Had a problem where I wanted to read body content / HTML in that's in well formed bulleted listings of links. I needed to convert this into an array for further processing, almost site map style. Below is a sample structure.

Get raw version
html5
  1. <ul>
  2. <li>level 1</li>
  3. <li><a href="stuff.md">things</a>
  4. <ul>
  5. <li>level 2</li>
  6. <li>
  7. level 2 tricky
  8. <ul>
  9. <li>level 3</li>
  10. <li>things</li>
  11. <li>neato</li>
  12. <li>stuff and things</li>
  13. </ul>
  14. </li>
  15. <li>neato</li>
  16. <li>stuff and things</li>
  17. </ul>
  18. </li>
  19. <li>neato</li>
  20. <li>stuff and things</li>
  21. </ul>

PHP code to walk through the above and through lots of preg matching we can convert it into an array. This cheats a bit by converting HTML to XML then converting simple XML into json, then into an array.
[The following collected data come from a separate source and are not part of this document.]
We ran PBEsol on rescaled r2SCAN geometries on the substitutional Ti-Cl pair (both on Cu sites) in Cu [No. 225] (supercell of 108 sites, pair distance 2.35 Å, ideal sites 2.53 Å apart, 4 shared host neighbours) (remark: the same calculation in r2SCAN missed its lab check on indium's pairs in Cu and Ag) and found that its binding energy (positive for attraction) is 0.243 eV.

DFT results

formula; space group; case; theory; result
CuIrGeS4; Imma; -; PBEsol; lowest optical phonon at the zone centre (negative if imaginary) 95.00 cm⁻¹
Mg₆ZnO₇ (magnesium zinc oxide); I4/mmm; +2.4% biaxial strain in the (110) plane; r2SCAN; strain normal to the (110) plane -1.536 %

MoS2, Fe_Mo defect in a sheet, 8.33% Fe-doped by LDA -> vacuum work function 5.09 eV
TaMoSe4 (Cm), sheet, 1 layer by rVV10 -> cleavage energy 0.49 J m-2
Ga3AsSb2(11-20) surface (P3m1), 6.3-Å-thick slab by PBE (remark: doubtful: the gap is so narrow that the bands may be crossed or inverted) -> calculated smallest direct gap 0.416 eV
rutile VO2(0 0 1) surface (P4_2/mnm), 5.7-Å-thick slab by PBE -> vacuum work function 4.90 eV [experimental value: VO2 (P21/c): work function 4.81 eV]
Hf4C3N (Pm-3m) by PBE -> average volume per atom 12.4 A^3/atom
TiGeSi, slab model of the (010) surface, approximately 9 Å thick, indexed in the unit cell of the ordered structure by WC -> vacuum work function 3.84 eV
Zr2SnPtS8 (C2/m) by GFN1-xTB (tight binding) (remark: doubtful: it relaxed to a cell whose proportions differ from the given one's by over 8%) -> calculated bandgap energy 0.53 eV
Zn3Hg3S4Se2 (P1) by PBE -> formation energy referenced to the Cm phases of Hg3S2Se and Zn3S2Se 19.27 meV/atom
Hf2GeSiO8 (C2), Ta_Hf defect (site 2 of 2), on 1 of 4 sublattice sites by LDA -> calculated largest gap near EF 3.501 eV, calculated E_LUMO − E_HOMO 0.330 eV
alpha-HgI2 (P42/nmc), sheet, 3 layers by PBEsol+D3(BJ) -> VBM depth below vacuum 6.00 eV
Sc4SbAs3Se8Te4 (R3m) by LDA -> average volume per atom 24.1 A^3/atom
TaWN2 (P-6m2), P_N defect, on 1 of 18 sublattice sites by TPSS (remark: doubtful: it includes the strain energy of another functional's geometry) -> energy of substitution 1.86 eV
LaYCu2Sb4 (P4mm) by PBEsol -> DOS near EF (about ±0.4 eV) 0.284 states/eV per atom
hexagonal-diamond Ge(11-20) surface, 6.1 Å layer with hydrogen surface passivation by r2SCAN -> VBM depth below vacuum 5.11 eV
Sn3S2Se4 (R3), 2D form, 2 layers thick by LDA -> calculated bandgap energy 0.74 eV
Y6O8Cl (P1), closely spaced impurity pair by CHGNet 0.3.0+D3(BJ) (machine-learned potential) -> binding energy Eb of the defect pair (negative for attraction) 1.734 eV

Computed values

Ga vacancy near the interface of Al2O3 on GaN(0001), 0.8 Å into the GaN from interface 1, the Ga face, (0001), of GaN against Al2O3, at a site bonded to 3 N + 1 O by HSE (remark: one site in one model; the defect moves or rebonds away from this site) → net spin magnetic moment in charge state +1 2 μB, R_min(N-N) across the vacancy (charge +1) 1.33 Å, largest atomic Hirshfeld spin population, on N, charge state +1 1.33 μB
a regular Si-Si bond with added F near the interface of SiO2 on Si(001) (model 3), 1.6 Å into the Si from interface 1 by HSE (remark: one site in one model; the passivant doesn't stay bonded at the defect; the defect moves or rebonds away from this site) → net spin magnetic moment in charge state +1 0.00 μB, nearest-neighbour distance of the F atom (F–Si), q = +1 1.601 Å, IAO charge of the F atom, charge state +1 -0.54 e
an O vacancy with added 2 F near the interface of amorphous SiO2 on amorphous InGaZnO4, 1.3 Å into the amorphous InGaZnO4 from interface 1 by HSE (remark: one site in one model) → net spin magnetic moment in charge state 0 0.00 μB
substitutional Ga on the B site next to V_N in suspended monolayer h-BN by HSE (remark: such sites, shapes and spins missed their lab check) → N_↑ − N_↓ (q = +1) 0.0 μB, separation between the Ga atom and its closest neighbour, N, for q = +1 1.79 Å, Ga Bader charge, charge state +1 1.12 e, N_↑ − N_↓ (q = 0) 1 μB, separation between the Ga atom and its closest neighbour, N, for q = 0 1.84 Å, Ga Bader charge, charge state 0 1.15 e
an O vacancy with added NH near the interface of amorphous HfO2 on amorphous In2O3, 1.3 Å into the amorphous In2O3 from interface 1 by HSE (remark: one site in one model) → net spin magnetic moment in charge state 0 0.00 μB
oxygen vacancy with incorporated sulfur near the interface between amorphous Al2O3 and the amorphous InGaZnO4 beneath it, 0.6 Å into the amorphous Al2O3 from interface 1 by HSE (remark: one site in one model; the passivant doesn't stay bonded at the defect) → net spin magnetic moment in charge state +3 1 μB, nearest-neighbour distance of the S atom (S–O), q = +3 1.617 Å, IAO charge of the S atom, charge state +3 0.53 e, largest atomic Hirshfeld spin population, on S, charge state +3 0.62 μB
vacant O site near the interface of SiO2 on 4H-SiC (0001) and (000-1), 0.9 Å into the amorphous SiO2 from interface 1, the Si face, (0001), of 4H-SiC against SiO2, at a site bonded to 2 Si by HSE (remark: one site in one model) → net spin magnetic moment in charge state 0 0.00 μB, R_min(Si-Si) across the vacancy (charge 0) 2.61 Å
N vacancy with added 2 H near the interface of SiO2 on GaN(1-100), 0.5 Å into the GaN from interface 1 by HSE (remark: one site in one model; the defect moves or rebonds away from this site) → net spin magnetic moment in charge state +1 0.00 μB
oxygen vacancy with incorporated hydrogen near the interface between amorphous Al2O3 and the amorphous InGaZn4O7 beneath it, 0.7 Å into the amorphous Al2O3 from interface 1 by HSE (remark: one site in one model; the passivant doesn't stay bonded at the defect; its depth differs with its charge) → net spin magnetic moment in charge state +2 1 μB, nearest-neighbour distance of the H atom (H–O), q = +2 1.014 Å, IAO charge of the H atom, charge state +2 0.40 e, largest atomic Hirshfeld spin population, on Al, charge state +2 0.31 μB
oxygen vacancy with incorporated nitrogen near the interface between amorphous HfO2 and the amorphous InGaZn4O7 beneath it, 0.6 Å into the amorphous InGaZn4O7 from interface 1 by HSE (remark: one site in one model; its depth differs with its charge) → net spin magnetic moment in charge state +2 1 μB, nearest-neighbour distance of the N atom (N–O), q = +2 1.36 Å, IAO charge of the N atom, charge state +2 -0.31 e, largest atomic Hirshfeld spin population, on N, charge state +2 0.66 μB
one H atom on free-standing monolayer h-BN with a divacancy, at the transition state for passing through by r2SCAN+rVV10 → total magnetization 1 μB
V_O defect in the interface region of a-Al2O3 on a-SiO2, 3.1 Å into the amorphous SiO2 from interface 1, at a site bonded to 2 Si by HSE (remark: one site in one model) → net spin magnetic moment in charge state +2 0.00 μB, R_min(Si-Si) across the vacancy (charge +2) 4.78 Å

Calculated properties

Si(100)-(2×1), with one OH and one H on each dimer, and every OH on the same side of the row, Si atom (in SiH3; bonded to 3 H, and to O of the surface) of reacted Si2H6 (split into SiH3 (on Si) and H4OSi (with OH from the slab, with no bond to the surface)), coverage 0.85 per nm² by HSE06 ΔSCF on r2SCAN+rVV10 geometries (remark: its lab check passed, but had no case like this; other products may be lower) -> core-level Si 2p3/2 binding energy (from the vacuum level of the adsorbate-free surface, calibrated to one measured line) 105.84 eV, core-level Si 2p3/2 binding-energy shift (relative to the substrate's own line) 2.16 eV
amorphous In-Zn oxide (In:Zn = 1:1), O atom (bonded to 2 In and 2 Zn; 2.77 Å from the defect) at an O vacancy holding one H (charge -1; as H on metal; the missing O was bonded to 2 In and 1 Zn; nearest metals In at 1.6 Å, In at 1.8 Å, Zn at 2.3 Å, In at 3.2 Å and In at 3.3 Å) by DFT-r2SCAN (remark: such values missed their lab check; a learned potential made the glass; the structure isn't a minimum in HSE06; it may ionize in a larger cell; metals trap two of the electrons, and in HSE06 such forms are almost never as stable as charge +1) -> quadrupole coupling C_Q of ¹⁷O 2.76 MHz, field-gradient asymmetry η 0.53
second intermediate in the aqueous cleavage of the Si-O bond of Si(OH)3-OB(OH)2 (a cluster model of borosilicate glass) by HF2⁻, 3 further explicit waters, etchant at 1 mol/L, associative path; at this point: adduct by ωB97M-V/SMD//B3LYP-D4 -> Si-O Wiberg bond order (bond to the leaving group) 0.32, intrinsic atomic orbital charge on the central Si 1.94 e, intrinsic atomic orbital charge on the leaving O -0.73 e, Si-F Wiberg bond order (new bond) 0.53
neutral F atom interacting with a neutral Tc atom in vacuum, lowest electronic state found, relative to the separate atoms by scalar-relativistic Hartree-Fock (remark: not checked against measurements) -> interaction energy (0.2 Å apart) 7374.2 eV, interaction energy (0.25 Å apart) 4596.2 eV, interaction energy (0.3 Å apart) 2993.4 eV, interaction energy (0.35 Å apart) 2036.6 eV, interaction energy (0.4 Å apart) 1442.7 eV, interaction energy (0.45 Å apart) 1054.7 eV
clean molybdenum (110) surface, reaction [C6H17N2Si]* + Mo(CO)6 → [C6H17N2Si]Mo(CO)5* + CO at a full inhibitor layer of bis(dimethylamino)dimethylsilane (bound by SiMe2(NMe2)2 → SiC6H17N2* + ½ H2; 2.0 per nm²), 1.54 nm² cell by rev-vdW-DF2//r2SCAN+rVV10 (remark: not checked against measurements; an unconfirmed saddle; other bonds change too) -> transition-state energy (relative to the separated reactants) 1.68 eV, activation barrier (from the adsorbed state) 2.11 eV
amorphous Si$_{3}$N$_{4}$ with surface densities of 4.3 NH$_{2}$ and 4.3 NH per nm², bis(acetylacetonato)dioxomolybdenum adsorbed, 2.33 nm² cell, gas at 10 Pa by transition-state theory on HSE06-D3(BJ)//r2SCAN+rVV10 (remark: not checked against measurements; one patch of a glass that a learned potential made; the slab has a lower form) -> log10 of the equilibrium fractional coverage by the intact molecule, ignoring reactions (250 °C) -3.3
TiN(111) slab capped by a complete O plane in place of the next N plane, with one O–H bond per three capping O atoms, Ga atom (bonded to 3 C, and to O of the surface) of intact adsorbed GaEt3, coverage 1.08 per nm² by r2SCAN ΔSCF on r2SCAN+rVV10 geometries (remark: not checked against measurements; an idealized termination; the hole is probably overscreened in this small cell) -> core-level Ga 2p3/2 binding-energy shift (relative to Ga bonded to 3 C in gaseous GaEt3, after adding the adsorbate-free surface's work function) -2.63 eV, final-state (screening) part of the Ga 2p3/2 shift (relative to Ga bonded to 3 C in gaseous GaEt3, after adding the adsorbate-free surface's work function) -1.51 eV
non-crystalline InGaZnO$_{4}$ formed by cooling at 3 kelvin per picosecond, Ga atom (neighbours O at 1.84, 1.87 and 1.89 Å; H at 1.52 Å; nearest metal Zn at 2.97 Å; 1.52 Å from the defect) at an O vacancy holding one H (charge -1; as H on metal; the missing O was bonded to 1 In, 1 Ga and 2 Zn; nearest metals Ga at 1.2 Å, Ga at 1.7 Å, Ga at 2.8 Å, Zn at 3.0 Å and In at 3.3 Å) by DFT-r2SCAN (remark: such values missed their lab check; a learned potential made the glass; it may ionize in a larger cell; metals trap two of the electrons, and in HSE06 such forms are almost never as stable as charge +1) -> quadrupole coupling C_Q of ⁷¹Ga -28.2 MHz, field-gradient asymmetry η 0.85
gas-phase dissociative electron attachment e⁻ + Rh(acac)(C4H6) → Rh(C4H6)⁻ + acac, acac: acetylacetonato, ligand: butadiene by B2GP-PLYP-D3(BJ)//ωB97X-D3(BJ) (remark: not checked against measurements; a ground state's spin is unsure) -> thermochemical threshold energy at 0 K 3.88 eV
amorphous Al2O3 with 7.2 OH per nm², reaction Mo(MeCp)(CO)2(NO) → Mo(MeCp)(CO)(NO)* + CO (Mo(MeCp)(CO)2(NO) = dicarbonyl(methylcyclopentadienyl)(nitrosyl)molybdenum) at a full inhibitor layer of aniline (bound by aniline + OH* → C6H6N* + H2O; 4.5 per nm²), less one molecule per cell,, 1.11 nm² cell, gas at 10 Pa by transition-state theory on r2SCAN+rVV10 (remark: not checked against measurements; a higher saddle may lie on the way; from a constrained structure, not a true saddle; one patch of a glass that a learned potential made; the constraint may raise the top; the slab has a lower form; the true top may be higher; with estimated vibrations) -> log10 of the prefactor of the reaction from the adsorbed state in s⁻¹ (250 °C) 11.3, log10 of the rate constant of the reaction from the adsorbed state in s⁻¹ (250 °C) -22.5
clean copper (100) surface, reaction MoF6 → MoF5* + F*, 1.01 nm² cell, gas at 10 Pa by transition-state theory on rev-vdW-DF2//r2SCAN+rVV10 (remark: this method missed its lab check on sticking probabilities) -> Arrhenius activation energy of the reaction from the adsorbed state (250 °C) 1.11 eV, log10 of the rate constant of the reaction from the adsorbed state in s⁻¹ (250 °C) 0.9, log10 of the reverse rate constant in s⁻¹ (250 °C) 8.1, log10 of the forward rate per site in s⁻¹, ignoring the reverse reaction (250 °C) -0.1
amorphous In-Ga-Zn-O (In:Ga:Zn = 5:1:3), In atom (bonded to 6 O; 3.43 Å from the defect) at an O vacancy (charge +2; the missing O was bonded to 2 In and 1 Zn; nearest metals Zn at 2.0 Å, In at 2.4 Å, In at 2.5 Å, In at 3.4 Å and In at 3.5 Å) by DFT-r2SCAN (remark: such values missed their lab check, which had only other elements; a learned potential made the glass) -> quadrupole coupling C_Q of ¹¹⁵In 188 MHz, field-gradient asymmetry η 0.07
hafnia (P2$_{1}$/c), baddeleyite structure, axes a < b < c, β = 100°, in shear on (011) along [-100], other stresses relaxed by DFT-PBEsol -> true shear stress (at 16.3% shear strain) 16.7 GPa, true shear stress (at 16.9% shear strain) 16.8 GPa, true shear stress (at 17.5% shear strain) 16.2 GPa, true shear stress (at 21% shear strain) 8.34 GPa
surface-bound Ti(N(CH$_{3}$)$_{2}$) on the silicon/titanium-terminated (0001) facet of Ti$_{5}$Si$_{3}$ by rev-vdW-DF2 (remark: the program warned about an electronic state) -> shortest bond from adsorbate Ti to surface Ti 2.55 Å, shortest bond from adsorbate Ti to surface Si 2.56 Å, shortest bond from adsorbate N to surface Ti 2.19 Å, shortest bond from adsorbate C to surface Ti 2.51 Å, shortest bond from adsorbate H to surface Ti 2.02 Å, Ti-N bond length within the adsorbate 2.10 Å
amorphous In-Ga-Zn oxide (In:Ga:Zn = 1:2:1), O atom (neighbours Ga at 1.85 Å (which has 4 O), Ga at 1.87 Å (4 O), Zn at 1.99 Å (3 O); 2.55 Å from the defect) at an O vacancy (charge 0; the missing O was bonded to 1 In, 2 Ga and 1 Zn; nearest metals In at 1.4 Å, Ga at 1.8 Å, Zn at 2.5 Å, Ga at 2.5 Å and Ga at 3.5 Å) by LAK ΔSCF on r2SCAN geometries (remark: not checked against measurements; a learned potential made the glass) -> core-level O 1s binding-energy shift (relative to its element's mean in the defect-free film) 0.39 eV
wurtzite BeO (P63mc), interstitial H, in the lowest form on its migration path by DFT-HSE06 (remark: a rival form or path lies close; not checked against measurements) -> relaxation volume (charge +1, Fermi level at the valence band top) 4.6 Å³, relaxation volume (charge +1, Fermi level at the conduction band bottom) 12.6 Å³
solid Ru(cod)(C7H5F3) (C7H5F3 has SMILES FC(F)(F)c1ccccc1), molecular crystal, space group P212121, 4 formula units per primitive cell by r2SCAN-D4//rev-vdW-DF2 (remark: the same calculation in rev-vdW-DF2 missed its lab check on differences between like compounds) -> static sublimation energy (no vibrations) 99.9 kJ/mol, sublimation enthalpy at 298 K (estimated as the static energy minus 2RT) 94.9 kJ/mol, D4 dispersion part of the static sublimation energy 64.1 kJ/mol
gaseous HfCl2(OiPr)⁺, singlet, cation of: dichloro(isopropoxo)hafnium by ωB97X-D3(BJ) -> zero-point energy 2.756 eV
zincblende cadmium sulphide, Cr at an interstitial site (Cr$_{i}$) by DFT-r2SCAN -> Bader charge of the Cr atom (defect charge +3) 1.34 e, Bader charge of the Cr atom (defect charge +2) 1.15 e, Bader charge of the Cr atom (defect charge +1) 0.84 e
clean ruthenium (0001) surface, reaction Ti(NMe2)4 → C8H23N4Ti* + H* (by C-H scission; Ti(NMe2)4 = tetrakis(dimethylamido)titanium) at a full inhibitor layer of acetic acid (bound by AcOH → C2H3O2* + ½ H2; 7.6 per nm²), less one molecule per cell,, 1.57 nm² cell by r2SCAN+rVV10 -> Bader charge of the reacting Ru atom at the transition state 0.07 e, Bader charge of the reacting C atom at the transition state 0.55 e, Bader charge of the reacting H atom at the transition state -0.19 e
the reaction C2H5* → CH3* + CH2* on Al/Ir-terminated IrAl(110) by rev-vdW-DF2 (remark: this method missed its lab check) -> activation barrier from the adsorbed reactant 1.54 eV
vacant O site in amorphous In–Ga–Zn oxide (In:Ga:Zn = 1:1:2), 162-atom sample no. 4 by HSE06 (relaxed in HSE06) (remark: a learned potential made the glass; not checked against measurements; corrected for the glass's own relaxation) -> long-range migration barrier from the deepest site (charge +2) 1.07 eV
Ge-doped wurtzite Zn$_{0.67}$Mg$_{0.33}$O with Ge on 2.08% of cation sites and charge-compensating vacancies on 2.08% of cation sites, stress-free, one quasi-random Zn30Mg16GeO48 cell by r2SCAN+rVV10 -> mean Born effective charge of Zn (perpendicular to c) 2.01 e, mean Born effective charge of Zn (along c) 2.05 e, mean Born effective charge of Mg (perpendicular to c) 1.89 e, mean Born effective charge of Mg (along c) 1.97 e, mean Born effective charge of Ge (perpendicular to c) 3.21 e, mean Born effective charge of Ge (along c) 3.28 e
a-In-Zn-O (cation ratio In:Zn = 1:3), Zn atom (bonded to 4 O; 3.94 Å from the defect) at an O vacancy (charge 0; the missing O was bonded to 3 In and 1 Zn; nearest metals In at 2.0 Å, In at 2.0 Å, In at 2.7 Å, Zn at 2.7 Å and Zn at 2.9 Å) by LAK on r2SCAN geometries (remark: such values missed their lab check; a learned potential made the glass; it may ionize in a larger cell) -> quadrupole coupling C_Q of ⁶⁷Zn -11.8 MHz
cubic MgO (110) slab model (rock salt, Fm-3m, 10 cation layers, no substrate), bare by r2SCAN+rVV10 (remark: not checked against measurements; the k-mesh can miss a band edge) -> electron affinity (from the bulk band edge, mean of both faces) 0.06 eV
electron-impact ion-pair formation from gas-phase Ca(O$_{2}$CH) giving Ca⁺ + O$_{2}$CH⁻ by ωB97M-V//ωB97X-D3(BJ) (remark: not checked against measurements) -> thermochemical threshold energy at 0 K 7.26 eV
wurtzite GaN with As on 2.08% of the anion sites, stress-free, Ga48N47As cell by r2SCAN+rVV10 (remark: not checked against measurements) -> longitudinal sound speed along c at open circuit 8.07 km/s
gas-phase reaction AuMe(PF3) → AuMe + PF3 by a collision-limit estimate on r2SCAN-D4//PBE0-D3(BJ) (remark: not checked against measurements) -> log10 of an upper bound on the high-pressure rate constant in s⁻¹ (200 °C) 0.7, log10 of an upper bound on the high-pressure rate constant in s⁻¹ (300 °C) 3.7, log10 of an upper bound on the high-pressure rate constant in s⁻¹ (400 °C) 5.8
dissociation of adsorbed RhCl$_{2}$ into adsorbed RhCl and Cl on O-precovered Rh(111) (9.9 O atoms per nm²), 1.01 nm² cell by harmonic transition-state theory on optB88-vdW//rev-vdW-DF2 (remark: the same calculation in rev-vdW-DF2 missed its lab check on clean surfaces' barriers; the layer rearranges into a higher form than its reference, and a lower one may exist; the barrier may be too high, as the path starts above the reactants' lowest state; the search may have missed a lower arrangement of the layer; no saddle, and the path may rise further) -> log10 of the forward rate constant in s⁻¹ (200 °C) 7.5, log10 of the forward rate constant in s⁻¹ (300 °C) 8.5, log10 of the forward rate constant in s⁻¹ (400 °C) 9.3, log10 of the backward rate constant in s⁻¹ (300 °C, per site at unit coverages) 12.5
gaseous Zn(Me-amd)2, name: bis(N,N'-dimethylacetamidinato)zinc by ωB97M-V//ωB97X-D3(BJ) -> change in the cation's energy on relaxing from the neutral's geometry -0.20 eV
gas-phase dissociation SnCl(OMe)⁻ → SnCl⁻ + OCH3 by ωB97M-V//ωB97X-D3(BJ) (remark: not checked against measurements) -> dissociation energy at 0 K 3.16 eV
zinc blende Al0.67Sc0.33N with Ga on 25% of the cation sites, stress-free, one quasi-random Al20Sc16Ga12N48 cell by r2SCAN+rVV10 (remark: the same calculation in HSE06 missed its lab check) -> theoretical band gap (counting any defect levels) 3.33 eV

Mouthful but it works and is very few lines to accomplish it :)

Get raw version
php
  1. $data = '<ul>
  2. <li>level 1</li>
  3. <li><a href="stuff.md">things</a>
  4. <ul>
  5. <li>level 2</li>
  6. <li>
  7. level 2 tricky
  8. <ul>
  9. <li>level 3</li>
  10. <li>things</li>
  11. <li>neato</li>
  12. <li>stuff and things</li>
  13. </ul>
  14. </li>
  15. <li>neato</li>
  16. <li>stuff and things</li>
  17. </ul>
  18. </li>
  19. <li>neato</li>
  20. <li>stuff and things</li>
  21. </ul>';
  22. // strip white space and end lines
  23. $data = trim(str_replace(array(' ', "\r\n", "\r", "\n", '<ul>', '</ul>', '<li>', '</li>'), array('', '', '', '', '<children>', '</children>', '<nodes>', '</nodes>'), $data));
  24. // preg match li's that have nested structure to make them valid XML
  25. $data = preg_replace('/<nodes>([^<>]*)<children>/s', '<nodes><title>${1}</title><link>null</link><children>', $data);
  26. // match links and convert to easier to parse format for XML walk
  27. $data = preg_replace('/<a href="(.*?)">(.*?)<\/a>/s', '<title>${2}</title><link>${1}</link>', $data);
  28. // make empty bottom title items without children to match our previous method
  29. $data = preg_replace('/<nodes>([^<>]*)<\/nodes>/s', '<nodes><title>${1}</title><link>null</link></nodes>', $data);
  30. // cheat to make this xml
  31. $xml = simplexml_load_string($data, 'SimpleXMLElement');
  32. // cheat to convert simpleXML object into a nested array
  33. $ary = json_decode(json_encode((array) simplexml_load_string($data)), 1);